WHAT YOU ARE ASKED TO DO
For each line below, check whether "powder" is present. Report how many lines have it, nothing else.

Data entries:

------------------------

Zn$_2$GeTe$_4$ (#121) by DFT-HSE06 → calculated minimum direct band gap 1.62 eV, calculated band gap with SOC 0.86 eV
Cs$_2$GeSe$_3$ (#12) by DFT-HSE06 → calculated minimum direct band gap 2.76 eV, calculated band gap with SOC 2.65 eV
ordered Sn$_{0.25}$Ge$_{0.5}$Si$_{0.25}$ (#7) by DFT-HSE06 → calculated minimum direct band gap 0.90 eV, calculated band gap with SOC 0.79 eV
KTaN$_2$ (#166) by DFT-HSE06 → calculated minimum direct band gap 2.89 eV, calculated band gap with SOC 2.00 eV [measured: KTaN2 (Pbca): band gap = 2.5 eV (powder, diffuse reflectance)]
Co4B6O13 (I-43m) by DFT-HSE06 → calculated minimum direct band gap 4.69 eV, theoretical density 4.05 g/cc, decomposition energy (negative if stable) -63 meV atom⁻¹
BeWH$_4$CO$_4$ (#186) by DFT-HSE06 → calculated minimum direct band gap 6.35 eV, calculated band gap with SOC 6.27 eV
NbIrSn (F-43m) by DFT-HSE06 → calculated minimum direct band gap 1.80 eV, calculated band gap with SOC 1.24 eV
BeIn$_2$SiS$_4$ (#13) by DFT-HSE06 → calculated minimum direct band gap 2.23 eV
Ba$_2$BiScO$_6$ (#225) by DFT-HSE06 → calculated minimum direct band gap 3.55 eV, calculated band gap with SOC 3.55 eV
Ca$_2$BiI (#227) by DFT-HSE06 → calculated minimum direct band gap 1.59 eV
Sr$_2$V$_3$O$_9$ (#9) by r²SCAN+U → calculated minimum direct band gap 1.59 eV
PbHf$_2$O$_5$ (#14) by DFT-HSE06 → calculated minimum direct band gap 4.02 eV, calculated band gap with SOC 3.84 eV
MnF$_2$ (#29) by r²SCAN+U → calculated minimum direct band gap 3.97 eV [measured: MnF2 (rutile, P42/mnm): band gap = 9.0 eV]
Cs2NiO2 (I4/mmm) by DFT-HSE06 → calculated minimum direct band gap 4.22 eV
LaInS$_2$ (#166) by DFT-HSE06 → calculated minimum direct band gap 2.73 eV, theoretical density 4.54 g/cc, decomposition energy (negative if stable) 115 meV atom⁻¹
V$_2$W$_4$O$_{17}$ (#12) by DFT-r2SCAN → calculated minimum direct band gap 0.37 eV
MnAlN$_2$ (#122) by r²SCANh → calculated minimum direct band gap 0.75 eV, theoretical density 4.16 g/cc, decomposition energy (negative if stable) 202 meV atom⁻¹
SbSe$_2$ (#12) by r²SCAN+rVV10 → calculated minimum direct band gap 0.78 eV
LaP3O9 (C2221) by DFT-r2SCAN → calculated minimum direct band gap 5.55 eV
BAs (P63mc) by DFT-HSE06 → calculated minimum direct band gap 3.27 eV, calculated band gap with SOC 1.83 eV, theoretical density 5.25 g/cc, decomposition energy (negative if stable) 17 meV atom⁻¹ [measured: BAs (zinc blende, F-43m): smallest direct gap = 4.12 eV (300 K, spectroscopic ellipsometry); BAs (zincblende, F-43m): band gap = 1.82 eV, density = 5.22 g/cm³ (300 K)]
CuGeO3 (P21/m) by r²SCAN+U+rVV10 → calculated minimum direct band gap 2.76 eV [measured: CuGeO3 (dehydrated dioptase type, R-3): band gap = 3.47 eV (powder, 300 K, UV-VIS reflectance)]
VO(PO$_4$) (#85) by DFT-HSE06 → calculated minimum direct band gap 3.73 eV
Ca$_3$In$_2$P$_4$ (#15) by DFT-HSE06 → calculated minimum direct band gap 1.99 eV, calculated band gap with SOC 1.91 eV
CuAl$_4$P$_7$ (#88) by DFT-HSE06 → calculated minimum direct band gap 1.37 eV
CuBeGaSe$_3$ (#8) by DFT-HSE06 → calculated minimum direct band gap 1.79 eV, calculated band gap with SOC 1.77 eV, theoretical density 5.16 g/cc, decomposition energy (negative if stable) 28 meV atom⁻¹
Ti$_2$WO$_7$ (#12) by r²SCAN+U → calculated minimum direct band gap 1.43 eV
CuGeTeO6 (C2) by DFT-HSE06 → calculated minimum direct band gap 3.63 eV
Lu$_8$Si$_4$O$_{19}$(O$_2$) (#1) by PBE0 → calculated minimum direct band gap 6.90 eV, theoretical density 7.26 g/cc, decomposition energy (negative if stable) 40 meV atom⁻¹
GaZr2O4(AsO4) (I-4) by DFT-HSE06 → calculated minimum direct band gap 5.43 eV
CaPt$_3$O$_6$ (#65) by DFT-HSE06 → calculated minimum direct band gap 1.11 eV
Ba$_5$Ru$_2$O$_9$I$_2$ (#166) by DFT-HSE06 → calculated minimum direct band gap 2.25 eV
ordered ZnSn$_{0.5}$Si$_{0.5}$P$_2$ (#82) by r²SCANh → calculated minimum direct band gap 2.24 eV, calculated band gap with SOC 1.98 eV, theoretical density 4.03 g/cc, decomposition energy (negative if stable) 9 meV atom⁻¹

------------------------

EXERCISE RESPONSE
2